4. Guided Cost Learning: Deep Inverse Optimal Control via Policy Optimization
I find Inverse RL unintuitive: didn't Vapnik say not to introduce difficult intermediate problems? Nonetheless, it seems to work well. Perhaps requiring the learned policy to be “rational” under some cost function is a useful prior which mitigates sample complexity? I'm not sure, I have to noodle on it. In the meantime, cool videos of robots doing the dishes!
5. Dueling Network Architectures for Deep Reinforcement Learning.
Best paper, so I'm not adding any value by pointing it out to you. However, after reading it, meditate on why learning two things is better than learning one. Then re-read the discussion section. Then meditate on whether a similar variance isolation trick applies to your current problem.
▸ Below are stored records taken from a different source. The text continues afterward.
Trigonal AuCuCl6 from first principles

This crystal was derived from AuCuF6 (R-3) by replacing F by Cl.

We optimised the atoms and lattice with plane-wave r2SCAN in VASP, keeping the symmetry. For comparison we relaxed it with PBEsol (VASP) and the machine-learned potential SevenNet-l3i5.

Computing times, on virtual CPUs of a shared Intel Xeon server
Method | k-points | One run
r2SCAN (VASP) | 5×5×5 | not given
r2SCAN (GPAW) | 5×5×5 | 4.7 min on 4 CPUs
PBEsol (VASP) | 5×5×5 | not given
r2SCAN+D3(BJ) (GPAW) | 5×5×5 | 9.2 min on 2 CPUs
LMBJ (VASP) | 5×5×5 | not given
B3PW91 (VASP) | 3×3×3 | not given
HSE06 (Quantum ESPRESSO) | 3×3×3 | not given
SevenNet-l3i5 | n/a | under 1 s on 1 CPU
PBEsol+DMFT (w2dynamics) | 8×8×8 | not given
One run is the wall time to compute the 8-atom cell from scratch, at fixed geometry with those k-points, plus any analysis of its bands, orbitals and charges, which differs between methods. DMFT's k-points and times are for primitive cells, which can have fewer atoms, and one run covers its bands and all the iterations of its loop.

Band gap (eV): r2SCAN gives 0.18, PBEsol gives 0.14
Formation energy (eV/atom): r2SCAN gives −0.354, PBEsol gives −0.283, SevenNet-l3i5 gives −0.231
Volume per atom (Å³): r2SCAN gives 22.29, PBEsol gives 21.76, SevenNet-l3i5 gives 23.72

Dynamical mean-field theory (PBEsol+DMFT in w2dynamics; U = 9.4 eV and J = 0.98 eV on Cu d; a static U of 4 eV on Cl p) describes the paramagnet at 600 K. Such results depend on U and J, and a gap is typically 0.6 eV off. The paramagnet is an insulator, whose states are 4% Cu d just below the gap and 1% just above. It has a gap of about 1.3 eV and no large unscreened d moment.

At 0 K, SevenNet-l3i5 finds it unstable, with imaginary vibration at the zone centre (down to 142i cm⁻¹).

The crystal is trigonal (R-3). Its primitive cell in POSCAR format:
AuCuCl6
1.0
3.0731 1.7742 5.452
-3.0731 1.7742 5.452
0 -3.5485 5.452
Cl Cu Au
6 1 1
Direct
0.6107 0.8912 0.2519
0.3893 0.1088 0.7481
0.8912 0.2519 0.6107
0.1088 0.7481 0.3893
0.2519 0.6107 0.8912
0.7481 0.3893 0.1088
0 0 0
0.5 0.5 0.5

Cu has 6 Cl at 2.39 Å; Au has 6 Cl at 2.41 Å.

Computed properties of TiTaMoGa (P4mm)

TiTaMoGa was modelled from TiTaMoZn (P4mm) by replacing Zn by Ga.

How was it computed?
The geometry is from r2SCAN (our DFT code, 500 eV cutoff) under symmetry constraints. Values from the hybrid HSE06 (our DFT code) follow a separate relaxation.

Computing times, on virtual CPUs of a shared AMD EPYC server
Method | k-points | One run
r2SCAN (our DFT code) | 11×11×6 | 45 s on 1 CPU
r2SCAN+rVV10 (our DFT code) | 11×11×6 | 24 s on 1 CPU
SCAN+rVV10 (VASP) | 11×11×6 | not given
HSE06 (our DFT code) | 9×9×5 | 50 s on 2 CPUs
One run is the wall time to compute the 4-atom cell from scratch, at fixed geometry with those k-points, plus any analysis of its bands, orbitals and charges, which differs between methods.

The plasma energy is the unscreened one, from the bands' slopes on the Fermi surface, which was sampled on a fine grid of its own, and not on the k-mesh. It is not the plasmon's energy, which is shifted by transitions between bands. Among metals that have been measured, Drude fits to optical data mostly come within 10% of such values for simple and noble metals. They are up to about 40% lower for transition metals and their compounds, and lower still for strongly correlated ones. The mean over directions is a root mean square. Spin-orbit coupling can matter with Ta: in tests on metals with 5d elements, it lowered the plasma energy by 5% typically and 17% at most. The resistivity is only the part that phonons cause in a perfect, ordered crystal, by the Boltzmann equation with harmonic phonons and no thermal expansion. In tests, half of 74 compounds measured 1.1 to 2 times r2SCAN's value, or 1.2 to 2.1 times PBEsol's, in part from their defects. A quarter measured more, carbides often several times as much, and a few about a third less than was computed. Spin-orbit coupling is left out, and can matter with Ta: in tests with Ta, W, Re, Ir and Pt, leaving it out put the resistivity 4 to 36% low. The mean over directions is the inverse of the mean conductivity, and is near a polycrystal's value. HSE06 tends to make a metal's bands too wide and its moments too large, so a GGA is often nearer to measurement.

Where are the atoms?
Tetragonal, P4mm (No. 99), with a = 3.279 Å, c = 5.993 Å
Ti 1a (0, 0, 0.000)
Ga 1b (1/2, 1/2, 0.752)
Mo 1b (1/2, 1/2, 0.245)
Ta 1a (0, 0, 0.489)

What does the calculation predict?
Formation energy (eV/atom): r2SCAN gives −0.346, HSE06 gives −0.371
Volume per atom (Å³): r2SCAN gives 16.11, HSE06 gives 16.07
Resistivity from phonons at 300 K (mean over directions), in μΩ cm: r2SCAN gives 27.1
Drude plasma energy (mean over directions), in eV: r2SCAN gives 3.09

It has no band gap in r2SCAN, and the states at the Fermi level are mainly Ti d and Ta d. It has none in HSE06 either. Local-orbital PBEsol in the program CP2K has no result, as it failed a test of convergence.

What is known of its stability?
At 0 K, r2SCAN finds no imaginary vibration in a supercell of 128 atoms.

From the workshops, some fun stuff I heard:
1. Gerald Tesauro dusted off his old Neurogammon code, ran it on a more powerful computer (his current laptop), and got much better results. Unfortunately, we cannot conclude that NVIDIA will solve AI for us if we wait long enough. In 2 player games or in simulated environments more generally, computational power equates to more data resources, because you can simulate more. In the real world we have sample complexity constraints: you have to perform actual actions to get actual rewards. However, in the same way that cars and planes are faster than people because they have unfair energetic advantages (we are 100W machines; airplanes are much higher), I think “superhuman AI”, should it come about, will be because of sample complexity advantages, i.e., a distributed collection of robots that can perform more actions and experience more rewards (and remember and share all of them with each other). So really Boston Dynamics, not NVIDIA, is the key to the singularity. (In the meantime … buy my vitamins!)
2. Ben Recht talked about the virtues of random hyperparameter optimization and an acceleration technique that looks like a cooler version of sub-linear debugging. This style, in my experience, works.
3. Leon Bottou pointed out that first order methods are now within constant factors of optimal convergence, with the corollary that any putative improvement has to be extremely cheap to compute since it can only yield a constant factor. He also presented a plausible improvement on batch normalization in the same talk.